[Source extract — start]

I have a number of articles on diversity (my favorite topic) to share today:
Diversity Offices Aren’t What They Used to Be: Ronald Taylor, a sociologist who became a top diversity officer at the University of Connecticut, had built one of the broadest campus-diversity offices in the country by 2008. UConn’s Office of Multicultural and International Affairs, a part of the provost’s office, was responsible not only for cultural centers, ethnic-studies departments, and the equal-opportunity office, but also for several international units that typically aren’t included under diversity programs. Among those were the European-studies department, other area-studies programs, and the study-abroad office.
Then Mr. Taylor retired from his position as senior vice provost; a new university president came on board; and the diversity office was largely dismantled. Damon A. Williams, co-author of a new book about the structure of the large diversity offices that have sprung up in academe in the past decade, recounts the UConn tale to illustrate how vulnerable those offices remain, even as more and more colleges create them.<Read more.>
How Colleges Measure the Return on Diversity: One would think the booming diversity industry in academe might lead to a surge in demand for consultants, to help colleges design strategies and deliver programming.
But campus officials say diversity consulting in higher education remains a niche business provided by a slew of small operators. There is no equivalent of McKinsey & Company, the management-consulting firm, in what many in academe have come to call “the diversity industry.”
When Cornell University began to craft a comprehensive diversity plan several years ago, it brought in Estela Mara Bensimon, a professor of higher education at the University of Southern California who studies racial equality in academe. Cornell used the Equity Scorecard assessment that she had developed to look broadly at areas where underrepresented minority students were lagging behind others, says Lynette Chappell-Williams, associate vice president for inclusion and work-force diversity. <Read more.>
Christian Colleges’ Special Need for Diversity: Christian colleges need to become more racially and religiously diverse, for several reasons. More diversity would help these colleges maintain enrollment, and in some cases even survive, in an era of rising costs and economic pressures. It would improve the quality of education. Finally, for those of us who are Christians, it’s the right thing to do, according to our religious principles.

[Source extract — finish]

_What the task requires_:
Decide whether each statement agrees with the text on campus diversity, answering yes or no and quoting the words that settle it.
1. By 2008, the University of Connecticut's Office of Multicultural and International Affairs had responsibility for the study-abroad office.
2. Campus officials describe diversity consulting in higher education as a business dominated by one large firm.
3. The Equity Scorecard assessment used by Cornell was developed by Lynette Chappell-Williams.

[Recorded information — start]

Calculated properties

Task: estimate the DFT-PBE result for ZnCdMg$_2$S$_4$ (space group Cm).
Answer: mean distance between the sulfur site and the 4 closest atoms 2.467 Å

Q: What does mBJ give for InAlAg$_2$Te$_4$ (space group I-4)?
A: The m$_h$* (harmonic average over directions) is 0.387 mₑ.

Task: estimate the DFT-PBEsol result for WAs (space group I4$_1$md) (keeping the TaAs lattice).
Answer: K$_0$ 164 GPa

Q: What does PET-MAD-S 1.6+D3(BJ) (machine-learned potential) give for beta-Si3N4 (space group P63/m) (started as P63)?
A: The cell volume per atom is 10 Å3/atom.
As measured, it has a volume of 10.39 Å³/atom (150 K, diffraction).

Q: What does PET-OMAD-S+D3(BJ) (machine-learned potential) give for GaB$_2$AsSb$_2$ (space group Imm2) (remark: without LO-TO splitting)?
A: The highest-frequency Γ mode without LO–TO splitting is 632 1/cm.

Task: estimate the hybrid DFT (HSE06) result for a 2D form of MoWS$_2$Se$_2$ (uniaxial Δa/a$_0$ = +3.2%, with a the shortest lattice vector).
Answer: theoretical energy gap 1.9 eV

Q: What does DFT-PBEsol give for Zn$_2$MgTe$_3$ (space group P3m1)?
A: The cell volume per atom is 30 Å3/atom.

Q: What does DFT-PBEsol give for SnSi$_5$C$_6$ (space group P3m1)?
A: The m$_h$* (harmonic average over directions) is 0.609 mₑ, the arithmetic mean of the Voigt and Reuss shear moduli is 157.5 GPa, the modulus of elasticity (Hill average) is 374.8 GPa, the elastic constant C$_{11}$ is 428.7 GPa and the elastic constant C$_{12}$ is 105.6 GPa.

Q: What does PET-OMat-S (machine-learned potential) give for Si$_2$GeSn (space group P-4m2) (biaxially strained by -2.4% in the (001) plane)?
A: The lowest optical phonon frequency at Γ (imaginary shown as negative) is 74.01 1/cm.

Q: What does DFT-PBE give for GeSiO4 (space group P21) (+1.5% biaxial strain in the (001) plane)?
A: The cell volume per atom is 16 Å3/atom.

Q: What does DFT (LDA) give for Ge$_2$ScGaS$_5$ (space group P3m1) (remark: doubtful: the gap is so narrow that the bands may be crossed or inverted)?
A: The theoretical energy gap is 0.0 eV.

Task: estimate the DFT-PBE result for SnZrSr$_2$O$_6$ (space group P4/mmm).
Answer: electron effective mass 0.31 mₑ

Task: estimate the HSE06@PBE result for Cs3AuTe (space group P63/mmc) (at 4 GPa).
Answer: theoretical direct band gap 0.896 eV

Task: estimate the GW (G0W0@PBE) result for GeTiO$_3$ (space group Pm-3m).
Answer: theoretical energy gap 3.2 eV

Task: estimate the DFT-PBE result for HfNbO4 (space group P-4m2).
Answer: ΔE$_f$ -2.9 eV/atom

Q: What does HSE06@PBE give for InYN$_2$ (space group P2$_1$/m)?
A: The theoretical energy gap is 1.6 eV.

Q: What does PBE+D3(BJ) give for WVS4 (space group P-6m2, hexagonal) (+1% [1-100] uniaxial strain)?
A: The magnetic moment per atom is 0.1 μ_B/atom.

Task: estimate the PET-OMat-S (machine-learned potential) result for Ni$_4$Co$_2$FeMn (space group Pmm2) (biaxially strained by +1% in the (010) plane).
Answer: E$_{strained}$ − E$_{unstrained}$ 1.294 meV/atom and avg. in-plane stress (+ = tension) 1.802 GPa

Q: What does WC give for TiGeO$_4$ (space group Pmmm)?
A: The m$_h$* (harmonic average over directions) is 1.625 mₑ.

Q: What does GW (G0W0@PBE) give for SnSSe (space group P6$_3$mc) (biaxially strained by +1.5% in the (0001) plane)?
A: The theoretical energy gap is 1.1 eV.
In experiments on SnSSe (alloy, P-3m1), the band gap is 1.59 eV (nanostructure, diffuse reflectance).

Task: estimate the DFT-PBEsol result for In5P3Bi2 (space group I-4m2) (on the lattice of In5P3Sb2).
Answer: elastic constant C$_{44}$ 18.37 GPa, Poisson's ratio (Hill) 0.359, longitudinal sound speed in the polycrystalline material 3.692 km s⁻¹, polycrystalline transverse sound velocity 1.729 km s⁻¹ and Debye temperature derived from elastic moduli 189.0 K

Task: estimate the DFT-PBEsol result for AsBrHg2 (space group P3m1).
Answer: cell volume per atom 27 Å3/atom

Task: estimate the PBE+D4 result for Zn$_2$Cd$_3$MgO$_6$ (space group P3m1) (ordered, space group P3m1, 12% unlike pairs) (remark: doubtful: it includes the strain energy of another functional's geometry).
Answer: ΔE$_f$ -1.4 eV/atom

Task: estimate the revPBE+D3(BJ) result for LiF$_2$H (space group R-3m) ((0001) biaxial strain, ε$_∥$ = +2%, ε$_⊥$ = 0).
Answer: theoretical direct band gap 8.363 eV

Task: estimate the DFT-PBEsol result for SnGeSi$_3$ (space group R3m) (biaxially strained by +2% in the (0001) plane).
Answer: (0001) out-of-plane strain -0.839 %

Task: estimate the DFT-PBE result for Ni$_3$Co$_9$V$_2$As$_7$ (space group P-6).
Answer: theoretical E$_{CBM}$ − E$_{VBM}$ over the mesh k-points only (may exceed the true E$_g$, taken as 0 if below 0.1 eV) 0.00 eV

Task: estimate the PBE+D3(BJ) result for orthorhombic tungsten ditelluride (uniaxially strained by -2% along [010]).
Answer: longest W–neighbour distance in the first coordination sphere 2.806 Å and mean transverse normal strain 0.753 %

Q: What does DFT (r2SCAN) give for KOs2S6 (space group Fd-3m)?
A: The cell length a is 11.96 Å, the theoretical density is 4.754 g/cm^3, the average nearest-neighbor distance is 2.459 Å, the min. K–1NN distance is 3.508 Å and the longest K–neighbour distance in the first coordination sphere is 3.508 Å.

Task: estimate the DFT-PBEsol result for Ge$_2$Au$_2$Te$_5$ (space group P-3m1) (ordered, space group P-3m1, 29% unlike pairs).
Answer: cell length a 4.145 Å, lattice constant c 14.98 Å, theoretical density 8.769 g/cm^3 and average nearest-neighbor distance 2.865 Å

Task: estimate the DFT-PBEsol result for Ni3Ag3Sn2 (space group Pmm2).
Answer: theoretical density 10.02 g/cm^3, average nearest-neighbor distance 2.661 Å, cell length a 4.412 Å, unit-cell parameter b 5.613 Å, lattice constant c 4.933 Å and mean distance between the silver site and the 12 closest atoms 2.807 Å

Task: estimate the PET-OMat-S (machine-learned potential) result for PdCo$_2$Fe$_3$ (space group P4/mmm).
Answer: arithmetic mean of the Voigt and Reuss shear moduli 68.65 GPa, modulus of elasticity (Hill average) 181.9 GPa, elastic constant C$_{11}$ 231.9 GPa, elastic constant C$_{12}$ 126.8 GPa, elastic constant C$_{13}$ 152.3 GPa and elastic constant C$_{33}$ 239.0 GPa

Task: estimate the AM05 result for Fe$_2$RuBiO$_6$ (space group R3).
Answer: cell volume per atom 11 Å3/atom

[Recorded information — finish]
[Recorded information — start]

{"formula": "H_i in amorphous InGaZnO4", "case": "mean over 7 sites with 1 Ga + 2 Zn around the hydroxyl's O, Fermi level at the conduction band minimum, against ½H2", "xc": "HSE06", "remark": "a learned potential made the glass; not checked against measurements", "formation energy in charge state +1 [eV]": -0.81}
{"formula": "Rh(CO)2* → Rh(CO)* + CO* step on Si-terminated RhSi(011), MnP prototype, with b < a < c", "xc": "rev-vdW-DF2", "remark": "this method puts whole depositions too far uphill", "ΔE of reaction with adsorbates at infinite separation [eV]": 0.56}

[Recorded information — finish]

_Output below_:
1. Yes: "Among those were the European-studies department, other area-studies programs, and the study-abroad office."
2. No: "diversity consulting in higher education remains a niche business provided by a slew of small operators"
3. No: "it brought in Estela Mara Bensimon" and "Cornell used the Equity Scorecard assessment that she had developed"